1. Take a very close look (get photographs if possible) at the chain and sprockets, check for wear, damage and chain issues. 
2. Ask the seller about the cam chains, are they set right and not too loose? 
3. Ask the seller about the front and rear suspension. Does it move up and down evenly without noise? How’s the rebound? 
4. Have the seller check and report on ALL the electrical systems. High-beam, low-beam, all four indicators, brake light, horn, charging and starting. If certain electrical elements aren’t working, be very wary. This can be good a sign of a major headache further down the road. 

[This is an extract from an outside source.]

0.3994, 0.0488], ["Si", 0.1401, 0.8868, 0.0328], ["Si", 0.6336, 0.3969, 0.0384], ["Si", 0.6401, 0.8848, 0.0447], ["Si", 0.3154, 0.9774, 0.9972], ["Si", 0.2983, 0.4955, 0.9817], ["Si", 0.7731, 0.9912, 0.0014], ["Si", 0.7209, 0.5517, 0.9948], ["Ge", 0.0244, 0.268, 0.0193], ["Ge", 0.9777, 0.7826, 0.9943], ["Ge", 0.4908, 0.2784, 0.0018], ["Ge", 0.5075, 0.7543, 0.0098], ["O", 0.2947, 0.3286, 0.6297], ["O", 0.0566, 0.0028, 0.4568], ["O", 0.1601, 0.7536, 0.7748], ["O", 0.7157, 0.9157, 0.8729], ["O", 0.7526, 0.5298, 0.6316], ["O", 0.6015, 0.5601, 0.531], ["Si", 0.0707, 0.0764, 0.5809], ["O", 0.6476, 0.3868, 0.5798], ["O", 0.7153, 0.1719, 0.5854], ["O", 0.4592, 0.3893, 0.6771], ["O", 0.1462, 0.4361, 0.5857], ["O", 0.0413, 0.5758, 0.7274], ["O", 0.5609, 0.525, 0.8548], ["O", 0.855, 0.7976, 0.5679], ["O", 0.9884, 0.7289, 0.9439], ["O", 0.3432, 0.5984, 0.8626], ["O", 0.2363, 0.6918, 0.7058], ["Si", 0.9706, 0.9096, 0.684], ["O", 0.0821, 0.7738, 0.5815], ["O", 0.0865, 0.0886, 0.8497], ["O", 0.7563, 0.631, 0.4618], ["O", 0.1043, 0.2067, 0.5986], ["O", 0.3733, 0.3739, 0.9851], ["O", 0.7976, 0.3212, 0.5264], ["O", 0.7042, 0.0473, 0.7587], ["O", 0.9736, 0.3984, 0.9104], ["Si", 0.1163, 0.7076, 0.7304], ["O", 0.7553, 0.977, 0.6289], ["O", 0.9028, 0.3741, 0.454], ["O", 0.8085, 0.6454, 0.6993], ["Si", 0.3131, 0.6974, 0.664], ["Si", 0.045, 0.7503, 0.8997], ["Si", 0.1032, 0.373, 0.9366], ["Si", 0.9145, 0.3098, 0.4979], ["O", 0.4458, 0.1123, 0.5364], ["O", 0.2446, 0.7852, 0.6344], ["O", 0.8879, 0.0682, 0.8968], ["O", 0.3394, 0.5727, 0.942], ["O", 0.8512, 0.4553, 0.7393], ["Si", 0.9114, 0.5425, 0.705], ["Si", 0.781, 0.0468, 0.5877], ["Si", 0.6739, 0.16, 0.7307], ["O", 0.1727, 0.4727, 0.8957], ["O", 0.7534, 0.2639, 0.7508], ["Mg", 0.6963, 0.805, 0.8312], ["O", 0.9044, 0.6727, 0.7818], ["O", 0.5154, 0.754, 0.8339], ["O", 0.3048, 0.8537, 0.5586], ["O", 0.6689, 0.1411, 0.8931], ["O", 0.4379, 0.611, 0.7885], ["O", 0.184, 0.7113, 0.9034], ["O", 0.1405, 0.1999, 0.7428], ["O", 0.8986, 0.6958, 0.6339], ["O", 0.9535, 0.0652, 0.7685], ["O", 0.5377, 0.2056, 0.7258], ["Si", 0.4786, 0.3387, 0.7223], ["Si", 0.0205, 0.0246, 0.8889], ["O", 0.7025, 0.0656, 0.9677], ["O", 0.5481, 0.2349, 0.954], ["Si", 0.8815, 0.4704, 0.6195], ["O", 0.2486, 0.4779, 0.4757], ["O", 0.2749, 0.169, 0.8068], ["O", 0.9489, 0.4748, 0.6641], ["O", 0.2315, 0.7175, 0.4704], ["O", 0.6226, 0.7622, 0.7658], ["O", 0.6827, 0.7772, 0.512], ["O", 0.4779, 0.3534, 0.5254], ["O", 0.2958, 0.0915, 0.8821], ["Si", 0.3861, 0.4387, 0.6371], ["Si", 0.5397, 0.447, 0.556], ["O", 0.9305, 0.1681, 0.4918], ["Si", 0.7, 0.4992, 0.8472], ["O", 0.8856, 0.8386, 0.4316], ["O", 0.1806, 0.9743, 0.7532], ["O", 0.0882, 0.0523, 0.533], ["O", 0.757, 0.4215, 0.8826], ["O", 0.9598, 0.4852, 0.8231], ["O", 0.5977, 0.9233, 0.6853], ["O", 0.9855, 0.6729, 0.864], ["O", 0.1096, 0.5919, 0.5258], ["Si", 0.3883, 0.234, 0.5235], ["O", 0.0235, 0.7996, 0.7102], ["Si", 0.9555, 0.7908, 0.6025], ["Si", 0.2458, 0.8728, 0.7803], ["Mg", 0.0878, 0.4093, 0.8506], ["O", 0.8683, 0.8966, 0.9843], ["O", 0.7976, 0.1005, 0.8277], ["Mg", 0.7929, 0.7743, 0.7492], ["O", 0.1575, 0.4664, 0.9706], ["O", 0.0339, 0.0331, 0.6966], ["O", 0.383, 0.8376, 0.7687], ["Si", 0.0755, 0.0693, 0.7418], ["Si", 0.7229, 0.9851, 0.6753], ["O", 0.7145, 0.9721, 0.5525], ["O", 0.944, 0.5328, 0.5805], ["O", 0.1977, 0.2689, 0.9206], ["Si", 0.0548, 0.4858, 0.5526], ["O", 0.4528, 0.4759, 0.595], ["Si", 0.8303, 0.3981, 0.9238], ["O", 0.3908, 0.8899, 0.4411], ["O", 0.7956, 0.5038, 0.9556], ["O", 0.7258, 0.1248, 0.687], ["O", 0.8611, 0.3353, 0.6055], ["Si", 0.5408, 0.8332, 0.6506], ["O", 0.251, 0.9338, 0.8246], ["O", 0.4436, 0.7501, 0.6741], ["Si", 0.2371, 0.2679, 0.7728], ["O", 0.5315, 0.6256, 0.4609], ["O", 0.9245, 0.0632, 0.5843], ["O", 0.7685, 0.6286, 0.8435], ["Si", 0.9108, 0.6222, 0.8261], ["Si", 0.7854, 0.864, 0.5313], ["O", 0.1592, 0.9845, 0.603], ["O", 0.1, 0.0584, 0.9278], ["Si", 0.7676, 0.6612, 0.6502], ["Mg", 0.4375, 0.9614, 0.5627], ["Si", 0.226, 0.127, 0.9234], ["O", 0.8291, 0.9074, 0.6994], ["O", 0.1565, 0.3703, 0.795], ["Si", 0.6417, 0.6453, 0.493], ["O", 0.0203, 0.3754, 0.5228], ["O", 0.7177, 0.4333, 0.8046], ["Si", 0.2065, 0.3064, 0.5917], ["Si", 0.462, 0.6154, 0.8373], ["O", 0.0513, 0.5847, 0.4494], ["O", 0.6187, 0.6508, 0.984], ["O", 0.5874, 0.0866, 0.441], ["O", 0.0321, 0.8837, 0.8832], ["O", 0.818, 0.8841, 0.7948], ["Si", 0.2065, 0.8487, 0.5917], ["O", 0.3229, 0.2314, 0.4787], ["O", 0.4072, 0.8698, 0.9856], ["Si", 0.6742, 0.1809, 0.9394], ["O", 0.5891, 0.4258, 0.7394], ["O", 0.9756, 0.8952, 0.6367], ["O", 0.4347, 0.3867, 0.4325], ["Si", 0.9893, 0.0366, 0.4981], ["O", 0.2786, 0.2704, 0.5528], ["Si", 0.7619, 0.0473, 0.8721], ["Si", 0.1631, 0.5933, 0.4804], ["Si", 0.7208, 0.4006, 0.758], ["O", 0.7819, 0.2777, 0.9448], ["Si", 0.8226, 0.0237, 0.7875], ["Si", 0.4912, 0.7488, 0.782], ["Si", 0.2292, 0.0704, 0.8394], ["Mg", 0.0176, 0.4486, 0.7706], ["O", 0.3199, 0.5599, 0.6504], ["O", 0.5025, 0.8994, 0.6117], ["O", 0.3528, 0.3249, 0.7485], ["O", 0.0255, 0.2815, 0.9677], ["O", 0.656, 0.7416, 0.6439], ["O", 0.3013, 0.0745, 0.9608], ["Si", 0.2587, 0.5889, 0.9017], ["O", 0.8883, 0.9331, 0.5056], ["Si", 0.7576, 0.302, 0.5729]]}, "structure_after_r2scan": {"lattice_angstrom": [[11.229, 0.0, 0.0], [0.0, 11.229, 0.0], [0.0, 0.0, 33.22]], "sites_fractional": [["Ge", 0.9691, 0.9612, 0.4148], ["Ge", 0.2725, 0.3625, 0.4465], ["Ge", 0.9772, 0.4807, 0.4193], ["Ge", 0.2777, 0.7863, 0.4244], ["Ge", 0.4832, 0.9914, 0.4155], ["Ge", 0.6865, 0.202, 0.4414], ["Ge", 0.5035, 0.5198, 0.4175], ["Ge", 0.7675, 0.7378, 0.4213], ["Ge", 0.3614, 0.1314, 0.3782], ["Ge", 0.3657, 0.6341, 0.3784], ["Ge", 0.8477, 0.1238, 0.3861], ["Ge", 0.8659, 0.6071, 0.3737], ["Si", 0.1351, 0.3664, 0.3853], ["Si", 0.1294, 0.8739, 0.3785], ["Si", 0.6351, 0.3683, 0.3846], ["Si", 0.6254, 0.866, 0.3795], ["Si", 0.2465, 0.0001, 0.3372], ["Si", 0.2445, 0.4976, 0.34], ["Si", 0.7461, 0.9965, 0.3393], ["Si", 0.737, 0.4864, 0.3364], ["Ge", 0.9959, 0.24, 0.3431], ["Ge", 0.0017, 0.7454, 0.3386], ["Ge", 0.5001, 0.2568, 0.3404], ["Ge", 0.4997, 0.7501, 0.3371], ["Ge", 0.1264, 0.1236, 0.2958], ["Ge", 0.3736, 0.3764, 0.2958], ["Ge", 0.1264, 0.6236, 0.2958], ["Ge", 0.3736, 0.8764, 0.2958], ["Ge", 0.6264, 0.1236, 0.2958], ["Ge", 0.8736, 0.3764, 0.2958], ["Ge", 0.6264, 0.6236, 0.2958], ["Ge", 0.8736, 0.8764, 0.2958], ["Ge", 0.0014, 0.9986, 0.2526], ["Ge", 0.2486, 0.2514, 0.2526], ["Ge", 0.0014, 0.4986, 0.2526], ["Ge", 0.2486, 0.7514, 0.2526], ["Ge", 0.5014, 0.9986, 0.2526], ["Ge", 0.7486, 0.2514, 0.2526], ["Ge", 0.5014, 0.4986, 0.2526], ["Ge", 0.7486, 0.7514, 0.2526], ["Ge", 0.3736, 0.1236, 0.2103], ["Ge", 0.3736, 0.6236, 0.2103], ["Ge", 0.8736, 0.1236, 0.2103], ["Ge", 0.8736, 0.6236, 0.2103], ["Si", 0.1264, 0.3764, 0.2103], ["Si", 0.1264, 0.8764, 0.2103], ["Si", 0.6264, 0.3764, 0.2103], ["Si", 0.6264, 0.8764, 0.2103], ["Si", 0.2486, 0.9986, 0.169], ["Si", 0.2486, 0.4986, 0.169], ["Si", 0.7486, 0.9986, 0.169], ["Si", 0.7486, 0.4986, 0.169], ["Ge", 0.0014, 0.2514, 0.169], ["Ge", 0.0014, 0.7514, 0.169], ["Ge", 0.5014, 0.2514, 0.169], ["Ge", 0.5014, 0.7514, 0.169], ["Ge", 0.1264, 0.1236, 0.1268], ["Ge", 0.3736, 0.3764, 0.1268], ["Ge", 0.1264, 0.6236, 0.1268], ["Ge", 0.3736, 0.8764, 0.1268], ["Ge", 0.6264, 0.1236, 0.1268], ["Ge", 0.8736, 0.3764, 0.1268], ["Ge", 0.6264, 0.6236, 0.1268], ["Ge", 0.8736, 0.8764, 0.1268], ["Ge", 0.0042, 0.001, 0.0822], ["Ge", 0.2506, 0.2476, 0.0865], ["Ge", 0.9963, 0.5013, 0.0823], ["Ge", 0.2402, 0.7529, 0.0807], ["Ge", 0.5015, 0.0059, 0.0843], ["Ge", 0.743, 0.2606, 0.0823], ["Ge", 0.4942, 0.5042, 0.0822], ["Ge", 0.7507, 0.7529, 0.0841], ["Ge", 0.3766, 0.1299, 0.041], ["Ge", 0.3589, 0.6204, 0.0374], ["Ge", 0.876, 0.1334, 0.0422], ["Ge", 0.8689, 0.632, 0.0373], ["Si", 0.164, 0.4024, 0.0482], ["Si", 0.132, 0.8858, 0.0349], ["Si", 0.6271, 0.398, 0.0381], ["Si", 0.6375, 0.8919, 0.0446], ["Si", 0.2972, 0.978, 0.9981], ["Si", 0.2932, 0.5115, 0.978], ["Si", 0.7691, 0.9965, 0.001], ["Si", 0.7113, 0.555, 0.9953], ["Ge", 0.0161, 0.2864, 0.0201], ["Ge", 0.9703, 0.7859, 0.9956], ["Ge", 0.4782, 0.2884, 0.0015], ["Ge", 0.5027, 0.764, 0.0105], ["O", 0.2683, 0.3432, 0.63], ["O", 0.0431, 0.0029, 0.46], ["O", 0.1222, 0.7759, 0.7722], ["O", 0.6514, 0.9263, 0.8642], ["O", 0.7264, 0.5431, 0.6288], ["O", 0.5625, 0.5895, 0.531], ["Si", 0.0317, 0.1005, 0.5824], ["O", 0.6293, 0.415, 0.5726], ["O", 0.675, 0.1965, 0.5852], ["O", 0.4219, 0.4158, 0.6803], ["O", 0.1354, 0.4522, 0.5815], ["O", 0.0065, 0.6013, 0.7249], ["O", 0.5321, 0.5216, 0.847], ["O", 0.8163, 0.8244, 0.5643], ["O", 0.9854, 0.7309, 0.9452], ["O", 0.3111, 0.5769, 0.8552], ["O", 0.1963, 0.7197, 0.7015], ["Si", 0.9289, 0.9329, 0.6818], ["O", 0.0424, 0.8051, 0.5773], ["O", 0.0395, 0.096, 0.849], ["O", 0.7415, 0.647, 0.4664], ["O", 0.0686, 0.2314, 0.5992], ["O", 0.3733, 0.3923, 0.9804], ["O", 0.7809, 0.3223, 0.5242], ["O", 0.6694, 0.0694, 0.7579], ["O", 0.9524, 0.3985, 0.907], ["Si", 0.0788, 0.7339, 0.7274], ["O", 0.7124, 0.9959, 0.6259], ["O", 0.8846, 0.3963, 0.4532], ["O", 0.7781, 0.6627, 0.6956], ["Si", 0.2728, 0.7151, 0.6598], ["Si", 0.0292, 0.763, 0.9002], ["Si", 0.0795, 0.3963, 0.9401], ["Si", 0.8982, 0.3256, 0.4956], ["O", 0.4345, 0.1316, 0.5341], ["O", 0.2064, 0.8008, 0.6291], ["O", 0.8473, 0.0276, 0.8935], ["O", 0.3269, 0.5817, 0.9353], ["O", 0.8184, 0.4787, 0.7379], ["Si", 0.8801, 0.5587, 0.7025], ["Si", 0.7407, 0.0708, 0.586], ["Si", 0.6349, 0.1789, 0.7291], ["O", 0.1513, 0.4627, 0.8959], ["O", 0.7228, 0.2834, 0.7439], ["Mg", 0.652, 0.8122, 0.8244], ["O", 0.8726, 0.6843, 0.7825], ["O", 0.4724, 0.751, 0.8312], ["O", 0.2636, 0.8904, 0.5558], ["O", 0.6444, 0.1443, 0.8929], ["O", 0.4026, 0.6171, 0.7819], ["O", 0.1565, 0.6986, 0.8937], ["O", 0.1056, 0.2186, 0.7411], ["O", 0.8633, 0.7151, 0.6287], ["O", 0.9191, 0.0814, 0.7664], ["O", 0.4988, 0.2272, 0.7276], ["Si", 0.4408, 0.3611, 0.7251], ["Si", 0.9874, 0.0305, 0.8902], ["O", 0.6956, 0.0671, 0.9667], ["O", 0.5327, 0.2327, 0.9549], ["Si", 0.8563, 0.4845, 0.6172], ["O", 0.2287, 0.4866, 0.476], ["O", 0.2248, 0.1938, 0.8084], ["O", 0.921, 0.4905, 0.6622], ["O", 0.2253, 0.7251, 0.4703], ["O", 0.5852, 0.7773, 0.7653], ["O", 0.6471, 0.8043, 0.508], ["O", 0.4391, 0.3776, 0.5278], ["O", 0.2423, 0.1177, 0.8839], ["Si", 0.3541, 0.4571, 0.6382], ["Si", 0.5091, 0.4719, 0.556], ["O", 0.9265, 0.1885, 0.4852], ["Si", 0.6749, 0.5057, 0.8457], ["O", 0.8829, 0.8379, 0.4329], ["O", 0.1462, 0.9933, 0.75], ["O", 0.0517, 0.0689, 0.5353], ["O", 0.7317, 0.4324, 0.8822], ["O", 0.9355, 0.5199, 0.8301], ["O", 0.5565, 0.9337, 0.6816], ["O", 0.9361, 0.7264, 0.8649], ["O", 0.0892, 0.6092, 0.524], ["Si", 0.364, 0.2489, 0.5242], ["O", 0.9795, 0.8219, 0.7086], ["Si", 0.9163, 0.816, 0.5988], ["Si", 0.2095, 0.8943, 0.7787], ["Mg", 0.0445, 0.4116, 0.8527], ["O", 0.863, 0.9005, 0.9836], ["O", 0.7675, 0.11, 0.8269], ["Mg", 0.7601, 0.7872, 0.7462], ["O", 0.149, 0.4949, 0.9698], ["O", 0.9956, 0.0544, 0.6942], ["O", 0.3451, 0.8508, 0.7679], ["Si", 0.0405, 0.0889, 0.7394], ["Si", 0.6787, 0.0016, 0.6723], ["O", 0.6772, 0.9993, 0.5495], ["O", 0.927, 0.5461, 0.5798], ["O", 0.1712, 0.28, 0.9386], ["Si", 0.0368, 0.5022, 0.5509], ["O", 0.4336, 0.4927, 0.5984], ["Si", 0.8104, 0.4029, 0.9228], ["O", 0.3867, 0.8899, 0.442], ["O", 0.7768, 0.5089, 0.9541], ["O", 0.6739, 0.1399, 0.6844], ["O", 0.8329, 0.3504, 0.6032], ["Si", 0.5048, 0.843, 0.6463], ["O", 0.2157, 0.9583, 0.8226], ["O", 0.4052, 0.7628, 0.6693], ["Si", 0.1926, 0.2909, 0.7729], ["O", 0.5181, 0.6346, 0.4568], ["O", 0.8846, 0.0914, 0.5847], ["O", 0.7308, 0.6419, 0.8427], ["Si", 0.8753, 0.6507, 0.8292], ["Si", 0.7483, 0.8926, 0.5277], ["O", 0.1193, 0.0086, 0.6054], ["O", 0.0421, 0.1012, 0.9283], ["Si", 0.736, 0.6758, 0.6465], ["Mg", 0.408, 0.98, 0.5589], ["Si", 0.1817, 0.1403, 0.9281], ["O", 0.7874, 0.9297, 0.6967], ["O", 0.1083, 0.3921, 0.7938], ["Si", 0.6157, 0.6655, 0.492], ["O", 0.9996, 0.3919, 0.5218], ["O", 0.7066, 0.4381, 0.8039], ["Si", 0.1817, 0.319, 0.5915], ["Si", 0.4286, 0.6092, 0.8309], ["O", 0.042, 0.5995, 0.4464], ["O", 0.6108, 0.6554, 0.985], ["O", 0.5812, 0.0786, 0.4451], ["O", 0.0513, 0.9023, 0.8927], ["O", 0.783, 0.8979, 0.7906], ["Si", 0.1671, 0.8771, 0.5891], ["O", 0.2969, 0.2453, 0.48], ["O", 0.3955, 0.8768, 0.9864], ["Si", 0.6578, 0.1813, 0.9392], ["O", 0.5552, 0.4439, 0.7429], ["O", 0.9324, 0.9164, 0.6345], ["O", 0.4213, 0.3935, 0.4336], ["Si", 0.966, 0.0533, 0.497], ["O", 0.2539, 0.2617, 0.5557], ["Si", 0.7217, 0.0453, 0.8686], ["Si", 0.1487, 0.6062, 0.4793], ["Si", 0.6919, 0.4163, 0.7567], ["O", 0.7645, 0.2791, 0.9416], ["Si", 0.789, 0.0387, 0.7853], ["Si", 0.451, 0.7577, 0.7798], ["Si", 0.1838, 0.0907, 0.8401], ["Mg", 0.9803, 0.5014, 0.7748], ["O", 0.2779, 0.5758, 0.6481], ["O", 0.4706, 0.9069, 0.6066], ["O", 0.3141, 0.3468, 0.7509], ["O", 0.9759, 0.3551, 0.9747], ["O", 0.6204, 0.751, 0.6413], ["O", 0.2531, 0.0583, 0.9597], ["Si", 0.2374, 0.581, 0.8969], ["O", 0.8501, 0.9648, 0.5023], ["Si", 0.7308, 0.3192, 0.5698]]}, "definitions": "The barrier for holes is the channel's valence edge less the insulator's, and that for electrons is the insulator's conduction edge less the channel's. By our own rule, the glass's valence edge passes over one filled level for every 20 anions, which in oxides usually puts it 0.2 to 0.7 eV under the highest, and with 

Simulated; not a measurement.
{"formula": "CsCaNpBr6", "space_group": "P-31c", "property": "effective masses", "method": {"name": "r²SCAN+rVV10 without spin–orbit coupling or phonons, as the bare bands' conductivity masses, averaged over each edge's carriers at 300 K", "program": "The DFT code and BoltzTraP2 26.3.1"}, "notes": ["A carrier's mass is the harmonic mean over directions.", "The distance to the next band is the least at one k-point, among the states within 0.1 eV of the edge.", "The masses are averaged over magnetic domains.", "A density-of-states mass is that of one band with both spins which would hold as many carriers.", "The moments are held in their order, which a real crystal may have lost at 300 K. Another order, even of nearly the same energy, can halve or double a heavy mass.", "Values are capped at 50 mₑ. A heavier mass is only rough, and the interpolation's noise can make it far too light.", "In reality an actinide's 5f bands are much changed by spin–orbit coupling and by correlation, which are left out, so the figures for any edge that is made of them are only a rough guide.", "The remaining notes are on the crystal's structure and ground state.", "A partly filled 5f shell has several states in r²SCAN, and a calculation can end in one that is up to 0.1 eV per atom above the lowest, with another gap and another ranking of the magnetic orders.", "The ground state's moments on neptunium are the spins alone, without the orbital moments that spin–orbit coupling brings. The real moments on neptunium, and their order, may be quite different, or they may vanish.", "r²SCAN puts the filled 5f levels of neptunium too high and the empty ones too low, so the real gap may be much wider than r²SCAN's, as it was by 1.5 to 2 eV in our tests of three dioxides.", "With spin–orbit coupling a gap in r²SCAN+rVV10 is usually too narrow, so it needn't be nearer the real one than the gap without.", "r²SCAN+rVV10 can choose the wrong magnetic order, or give one to a crystal that really has none."], "caution": "Some of these results are doubtful; see the notes after them.", "values": {"electron_mass_mₑ": "over 50", "electron_masses_by_direction_mₑ": {"in the ab plane": "over 50", "along c": "over 50"}, "electron_density_of_states_mass_mₑ": 16, "effective_density_of_conduction_states_at_300_K_per_cm3": 1.6e+21, "conduction_bottom_at": "L", "distance_to_the_next_conduction_band_of_its_spin_eV": 0.0, "distance_to_the_conduction_bottom_of_the_other_spin_eV": 0.79, "hole_mass_mₑ": "over 50", "hole_masses_by_direction_mₑ": {"in the ab plane": 38, "along c": "over 50"}, "hole_density_of_states_mass_mₑ": 11, "effective_density_of_valence_states_at_300_K_per_cm3": 8.7e+20, "valence_top_at": "Γ", "distance_to_the_next_valence_band_of_its_spin_eV": 0.0, "distance_to_the_valence_top_of_the_other_spin_eV": 2.22}, "structure": {"cell": {"a": 7.587, "c": 14.769}, "sites": [["Cs", "2b", 0, 0, 0], ["Ca", "2c", "1/3", "2/3", 0.25], ["Np", "2d", "2/3", "1/3", 0.25], ["Br", "12i", -0.0014, 0.3864, 0.636]], "relaxed_in": "r²SCAN+rVV10", "starting_structure": "a calculated one from the Alexandria database"}, "ground_state": {"method": "r²SCAN+rVV10", "program": "dft", "energy_above_hull_meV_per_atom": 58, "magnetic_order": "ferromagnetic", "kind_of_order_is_decided_in_this_method": false}, "notes_on_the_results": {"notes": ["Electrons, whose edge lies at L: 96 mₑ in the ab plane and 1800 along c, with a harmonic mean of 140. Their density-of-states mass, that of one band with both spins which would hold as many carriers as all their valleys do, is 16.3 mₑ. At the edge's own wavevector, the next band of its spin lies 0.01 eV higher. Among the states within 0.1 eV of the edge, that vertical distance falls to zero. The other spin's edge lies about 0.79 eV higher.", "Holes, whose edge lies at Γ: 38.1 mₑ in the ab plane and 570 along c, with a harmonic mean of 55. Their density-of-states mass, that of one band with both spins which would hold as many carriers as all their valleys do, is 10.6 mₑ. At the edge's own wavevector, the next band of its spin lies 0.02 eV lower. Among the states within 0.1 eV of the edge, that vertical distance falls to zero. The other spin's edge lies about 2.22 eV lower.", "The gap of these bands, 1.92 eV, is well under HSE06's, 3.80, so their edges may be other states than the real ones, or have other shapes.", "The remaining notes are on the crystal's structure and ground state.", "The magnetic order is undecided, since the lowest states are too close to rank with confidence.", "A distortion to a lower symmetry strains the crystal by up to 1.0% and shifts atoms by up to 0.05 Å, which is averaged out in the structure that is given."], "on_the_method": {"known_error": "We have no test on magnets or on bands as narrow as its electrons' and holes', whose masses depend strongly on the functional, and whose real carriers often hop as small polarons."}}, "run_times": {"this_property": ["r²SCAN+rVV10 single point with band energies, 5 runs (18 atoms, 60 k-points, spin-polarised): from 66 s (bands at 45 k-points) to 8.0 min (bands at 320 k-points) on 16 vCPUs, summing to 17 min.", "BoltzTraP2, band interpolation and Boltzmann transport (18 atoms, 14 bands, 29 irreducible k-points): 3 s on 4 vCPUs (AMD EPYC).", "Together these used 4.5 vCPU-hours."]}}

5. Make sure you plan to replace the consumables ASAP after purchasing. This includes brake pads, battery, tyres, spark plugs, oil and filters - if you want to be really thorough the chain, gaskets and control cables should also be changed. You should never, ever trust second-hand tyres or brake pads, even if the owner tells you they’re new. 

Conclusion 
  
You have a few big choices to make when selecting your CB750, do you want an original ’69 model, a pre-78 SOHC model or a post-78 DOHC? Your budget will dictate some of this for you but you can expect to find a good bike for anywhere from a few hundred pounds up to a few thousand if you’ve set your heart on a mint-condition 1969 model. 
  
No matter which variation you choose, you’re going to be buying one of the most iconic motorcycles ever made. Obviously, you’ll need to be ready to roll up your sleeves and get your hands dirty, but that’s half the reason we all ride motorcycles in the first place.